REQUIREMENT >>
Having read the entries, repeat all of them exactly.

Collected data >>
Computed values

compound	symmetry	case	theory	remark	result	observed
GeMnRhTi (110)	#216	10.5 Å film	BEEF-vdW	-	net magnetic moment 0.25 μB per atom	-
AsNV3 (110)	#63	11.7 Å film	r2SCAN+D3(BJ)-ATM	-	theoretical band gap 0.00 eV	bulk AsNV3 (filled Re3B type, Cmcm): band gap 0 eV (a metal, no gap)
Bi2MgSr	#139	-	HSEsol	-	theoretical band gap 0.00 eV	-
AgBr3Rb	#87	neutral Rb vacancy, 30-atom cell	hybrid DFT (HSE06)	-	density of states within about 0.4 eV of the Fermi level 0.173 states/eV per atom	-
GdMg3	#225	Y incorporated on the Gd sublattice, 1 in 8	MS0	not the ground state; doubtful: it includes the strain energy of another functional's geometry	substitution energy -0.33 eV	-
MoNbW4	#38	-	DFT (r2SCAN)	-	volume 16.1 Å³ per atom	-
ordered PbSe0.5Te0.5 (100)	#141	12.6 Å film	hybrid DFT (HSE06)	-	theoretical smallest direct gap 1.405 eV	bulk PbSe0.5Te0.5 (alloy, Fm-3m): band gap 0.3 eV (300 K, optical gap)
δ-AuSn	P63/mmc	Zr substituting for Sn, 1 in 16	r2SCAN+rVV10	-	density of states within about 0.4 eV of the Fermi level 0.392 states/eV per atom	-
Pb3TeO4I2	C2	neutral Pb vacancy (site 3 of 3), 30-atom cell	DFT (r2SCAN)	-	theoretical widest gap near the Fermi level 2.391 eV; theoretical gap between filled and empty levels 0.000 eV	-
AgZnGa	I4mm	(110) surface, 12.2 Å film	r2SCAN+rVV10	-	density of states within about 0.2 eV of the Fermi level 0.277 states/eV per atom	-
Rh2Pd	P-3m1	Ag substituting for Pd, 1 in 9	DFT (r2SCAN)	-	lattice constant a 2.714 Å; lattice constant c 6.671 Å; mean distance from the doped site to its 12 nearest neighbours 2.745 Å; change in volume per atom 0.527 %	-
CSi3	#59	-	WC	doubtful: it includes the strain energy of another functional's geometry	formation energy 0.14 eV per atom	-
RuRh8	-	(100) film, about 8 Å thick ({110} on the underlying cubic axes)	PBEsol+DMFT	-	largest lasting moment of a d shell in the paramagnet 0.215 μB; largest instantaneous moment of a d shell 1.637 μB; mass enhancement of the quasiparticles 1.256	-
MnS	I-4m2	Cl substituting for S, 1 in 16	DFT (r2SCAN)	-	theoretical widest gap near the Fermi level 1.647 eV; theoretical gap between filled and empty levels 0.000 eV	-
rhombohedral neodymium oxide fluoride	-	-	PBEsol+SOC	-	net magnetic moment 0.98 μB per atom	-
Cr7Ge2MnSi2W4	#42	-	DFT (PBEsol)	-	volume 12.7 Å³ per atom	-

WRITTEN REPLY >>
Computed values

compound	symmetry	case	theory	remark	result	observed
GeMnRhTi (110)	#216	10.5 Å film	BEEF-vdW	-	net magnetic moment 0.25 μB per atom	-
AsNV3 (110)	#63	11.7 Å film	r2SCAN+D3(BJ)-ATM	-	theoretical band gap 0.00 eV	bulk AsNV3 (filled Re3B type, Cmcm): band gap 0 eV (a metal, no gap)
Bi2MgSr	#139	-	HSEsol	-	theoretical band gap 0.00 eV	-
AgBr3Rb	#87	neutral Rb vacancy, 30-atom cell	hybrid DFT (HSE06)	-	density of states within about 0.4 eV of the Fermi level 0.173 states/eV per atom	-
GdMg3	#225	Y incorporated on the Gd sublattice, 1 in 8	MS0	not the ground state; doubtful: it includes the strain energy of another functional's geometry	substitution energy -0.33 eV	-
MoNbW4	#38	-	DFT (r2SCAN)	-	volume 16.1 Å³ per atom	-
ordered PbSe0.5Te0.5 (100)	#141	12.6 Å film	hybrid DFT (HSE06)	-	theoretical smallest direct gap 1.405 eV	bulk PbSe0.5Te0.5 (alloy, Fm-3m): band gap 0.3 eV (300 K, optical gap)
δ-AuSn	P63/mmc	Zr substituting for Sn, 1 in 16	r2SCAN+rVV10	-	density of states within about 0.4 eV of the Fermi level 0.392 states/eV per atom	-
Pb3TeO4I2	C2	neutral Pb vacancy (site 3 of 3), 30-atom cell	DFT (r2SCAN)	-	theoretical widest gap near the Fermi level 2.391 eV; theoretical gap between filled and empty levels 0.000 eV	-
AgZnGa	I4mm	(110) surface, 12.2 Å film	r2SCAN+rVV10	-	density of states within about 0.2 eV of the Fermi level 0.277 states/eV per atom	-
Rh2Pd	P-3m1	Ag substituting for Pd, 1 in 9	DFT (r2SCAN)	-	lattice constant a 2.714 Å; lattice constant c 6.671 Å; mean distance from the doped site to its 12 nearest neighbours 2.745 Å; change in volume per atom 0.527 %	-
CSi3	#59	-	WC	doubtful: it includes the strain energy of another functional's geometry	formation energy 0.14 eV per atom	-
RuRh8	-	(100) film, about 8 Å thick ({110} on the underlying cubic axes)	PBEsol+DMFT	-	largest lasting moment of a d shell in the paramagnet 0.215 μB; largest instantaneous moment of a d shell 1.637 μB; mass enhancement of the quasiparticles 1.256	-
MnS	I-4m2	Cl substituting for S, 1 in 16	DFT (r2SCAN)	-	theoretical widest gap near the Fermi level 1.647 eV; theoretical gap between filled and empty levels 0.000 eV	-
rhombohedral neodymium oxide fluoride	-	-	PBEsol+SOC	-	net magnetic moment 0.98 μB per atom	-
Cr7Ge2MnSi2W4	#42	-	DFT (PBEsol)	-	volume 12.7 Å³ per atom	-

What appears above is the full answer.